One of the cornerstones of Western cuisine.
When making bread dough, touch is the most essential sense, even more than smell or taste. Flour is an organic product and the moisture level will vary from bag to bag and place to place, depending on the time of year and the humidity. Don’t be afraid to reduce the water, or add more if it’s too dry (though add it very slowly–not more than half a teaspoon at a time). The dough should look smooth and even without being especially sticky. If you’re using a mixer, the sides of the mixer bowl should be clean.
Serving suggestion? How about the sandwich below: roast pork, bacon, cheddar and spinach salad. Also, we didn’t glaze these. The egg glaze is pretty and all, but I don’t always feel like it. But g’head, if you want. My sister took the pictures again, but I’m blanking on whether this handwriting is hers or my mother’s. I think it’s my sister’s?

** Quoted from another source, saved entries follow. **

Calculated properties

trigonal Rh3Ge2 (No. 164) was studied in GAM, where its heat of formation equals -0.59 eV/atom.
Within DFT-r2SCAN, In4AlP4As (Imm2) is found to have a heat of formation of -0.43 eV/atom.
AgAuBr2Cl2 (P-1) was studied in r2SCAN+D3(BJ), where its heat of formation equals -0.52 eV/atom.
triclinic SnZrI5Cl (No. 1) was studied in PET-OMAD-S (machine-learned potential), where its heat of formation equals -1.00 eV/atom.
Within DFT-PBEsol, rhombohedral AlInAsSb (No. 160) is found to have a heat of formation of -0.18 eV/atom.
monoclinic RuPSe (No. 14) was studied in DFT-HSE06 (remark: doubtful: it includes the strain energy of another functional's geometry), where its heat of formation equals -0.64 eV/atom.
Within DFT-HSE06, rhombohedral Ga3In2S2 (No. 166) (remark: doubtful: it includes the strain energy of another functional's geometry) is found to have a heat of formation of 0.00 eV/atom.
tetragonal CsKMg2As2 (No. 99) was studied in DFT-r2SCAN, where its heat of formation equals -0.83 eV/atom.
Within rVV10, Hg3Sb2Br2 (P-1) is found to have a heat of formation of -0.27 eV/atom.
cubic Rb2SeF6 (No. 225) was studied in DFT-PBEsol, where its heat of formation equals -2.28 eV/atom.
monoclinic MgSnZn2Te4 (No. 12) was studied in DFT-HSE06, where its heat of formation equals -0.44 eV/atom.
Within DFT-r2SCAN, rhombohedral HgMg3S2Te2 (No. 160) is found to have a heat of formation of -1.06 eV/atom.
orthorhombic TaMoSi (No. 46) was studied in TPSS (remark: doubtful: it includes the strain energy of another functional's geometry), where its heat of formation equals -0.49 eV/atom.
orthorhombic LaPd (No. 63) was studied in DFT-PBEsol, where its heat of formation equals -0.77 eV/atom. Experimentally, LaPd (Cmcm) has a formation enthalpy of -0.79 eV/atom (298 K, high temperature calorimetry).
Within AM05, cubic Sc2HgIn (No. 225) is found to have a heat of formation of -0.49 eV/atom.
Within DFT-HSE06, ScBiS (P4/nmm) is found to have a heat of formation of -1.03 eV/atom.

First-principles data

With HSE06, we obtain for Zr3IrCu2Zn3 [P-62m] a V/N of 16.4 A^3/atom. With LDA, we obtain for Ga2S2Te [I4_1md] a V/N of 24.2 A^3/atom.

DFT results

At the MACE-MPA-0 (machine-learned potential) level, AgInSeTe (R3m) shows an E$_{f}$ of -0.31 eV/atom. At the DFT-HSE06 level, Ge$_{4}$La$_{2}$NiPt (C2/m) (superlattice, 2/2 stacking) shows an E$_{f}$ of -0.95 eV/atom.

Calculated properties

crystal	space group	system	theory	remark	result
Ba2Ge2AsP3	C2	uniaxially strained by -0.8% along [001]	M11	-	theoretical band gap 4.67 eV
NiCo2	Fd-3m	-	BEEF-vdW	-	bulk modulus 172 GPa
cupric molybdate (CuMoO4)	Cmcm	uniaxially strained by +1.6% along [100]	r2SCAN	-	largest spin moment on one atom 0.689 μB; energy relative to the unstrained cell 1.743 meV/atom; uniaxial stress, positive in tension 2.830 GPa
Pb7Bi2	P-31m	(0001) in-plane biaxial strain of -0.8%	MVS	doubtful: the k-mesh, or the interpolation on it, may be too coarse	density of states within about 0.2 eV of the Fermi level 0.613 states/eV per atom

crystal; system; functional; remark; ground-state partial charge on Zr from Bader analysis [e]; q_Bader(Zr) with the core hole (hole charge included) [e]
hydroxylated (-111) surface of monoclinic ZrO2 with 4.5 bridging OH groups per nm²; "surface Zr atom (bonded to 6 O, and to S of the adsorbate; 1.2 Å below the adsorbate-free surface's top heavy atom) beside reacted PhSH (split into C6H5S (on Zr) and H (on O)), surface coverage 0.75 nm⁻²"; r²SCAN on r²SCAN+rVV10 geometries; other products may be lower; 2.62; 2.60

Calculated properties

| Compound | Space group | Method | Remark | Formation enthalpy [eV per atom] | expt. |
|---|---|---|---|---|---|
| RuCoSi2 | P4/mmm | DFT-PBE | - | -0.50 | - |
| TiAgAl2 | No. 187 | DFT (LDA) | - | -0.25 | - |
| Cu3Al2GaO6 | No. 12 | DFT-PBEsol | - | -1.90 | - |
| YScN2 | No. 156 | DFT-PBE | doubtful: it includes the strain energy of another functional's geometry | -1.67 | - |
| RbTlO2 | No. 166 | DFT-r2SCAN | doubtful: it includes the strain energy of another functional's geometry | -1.13 | - |
| A15 trichromium silicide | - | DFT (LDA) | - | -0.40 | formation enthalpy -138.1 kJ/mol, or -0.35776 eV/atom |
| LaAl2Sb2 | No. 164 | PET-OMat-S (machine-learned potential) | - | -0.36 | - |
| ordered Cs0.75Na0.25I | No. 221 | DFT-PBEsol | - | -1.56 | - |
| Ti2NbRu3 | No. 123 | DFT-PBE | doubtful: it includes the strain energy of another functional's geometry | -0.56 | - |
| W7Ta | No. 115 | DFT-r2SCAN | - | 0.07 | - |
| HgZnAs | No. 216 | LAK | - | 0.37 | - |
| ilmenite-type sodium niobate | - | DFT-PBE | - | -2.53 | NaNbO3 (Pbcm): formation enthalpy -1315.9 kJ/mol (298 K) |
| NbCo2Al | No. 123 | DFT-PBE | - | -0.30 | - |
| TaVMoC2 | No. 160 | DFT-r2SCAN | - | -0.47 | - |
| CrC2 | P6222 | DFT (LDA) | doubtful: it includes the strain energy of another functional's geometry | 1.11 | - |
| Ti2NbAl5 | No. 123 | PET-OMAD-S (machine-learned potential) | - | -0.36 | - |
| ScAlN2 | P-4m2 | PET-OMat-S (machine-learned potential) | - | -1.45 | - |
| A15 V3Ir | No. 223 | DFT-PBEsol | - | -0.51 | - |
| ScInN2 | P-4m2 | DFT-r2SCAN | doubtful: it includes the strain energy of another functional's geometry | -0.96 | - |
| AuCuSn2 | No. 164 | DFT-PBE | - | -0.12 | - |
| ZrGa2Al | Fm-3m | SevenNet-l3i5 (machine-learned potential) | - | -0.20 | - |
| BeHgZnTe3 | P3m1 | DFT-PBEsol | - | -0.23 | - |
| Hf2Pd | No. 139 | RPBE | - | -0.51 | - |
| HfZrCN | No. 123 | DFT-PBEsol | - | -1.48 | - |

First-principles data

Calculations on the reaction O-H* + HfCpCl3 → O-HfCl3* + CpH (HfCpCl3 = trichloro(cyclopentadienyl)hafnium) at a full inhibitor layer of bis(dimethylamino)dimethylsilane (bound by SiMe2(NMe2)2 + H* → SiC4H12N* + C2H7N; 1.7 per nm²), less one molecule per cell, on amorphous HfO2 with 6.7 OH per nm² (1.19 nm² cell) with optB88-vdW//r²SCAN+rVV10 (remark: not checked against measurements; one patch of a glass that a learned potential made; other bonds change too) yield an energy of the separated products relative to the separated reactants of -0.75 eV.
Calculations on one CH4 molecule in Si42C10O64 model of amorphous silicon oxycarbide containing 9 at.% carbon and no hydrogen (at the bottleneck of one simulation cell, within a ring of 7 Si and 7 O, centered 2.31 Å from the nearest atom of the unperturbed glass, shortest contact H···O 2.12 Å) with PBE0-D3(BJ) on r²SCAN+rVV10 geometries (remark: not checked against measurements; the glass is a bond-switching model) yield an energy barrier for permeation from the gas phase to the highest saddle point on the most favourable path through the glass of 1.35 eV and a percolation barrier for diffusion through the glass, measured from the deepest site of 1.72 eV.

From Yesterdish’s recipe box.
Yesterdish’s French Bread
Makes 2 loaves.
1 1/2 t. sugar
1 T. cornmeal
1 t. salt
1 c. hot water
2-1/2 to 3-1/2 c. bread flour
1 pkg. quick-acting yeast
Heat oven to 400 deg. F.
Combine flour, yeast, salt, sugar in mixer bowl. Add water and mix for 5-10 minutes, until soft dough forms (add water if needed).
Oil dough, let rise until doubled–30 to 45 minutes. Shape into 2 loaves, brush with egg glaze. Bake until brown, approximately 20-25 minutes.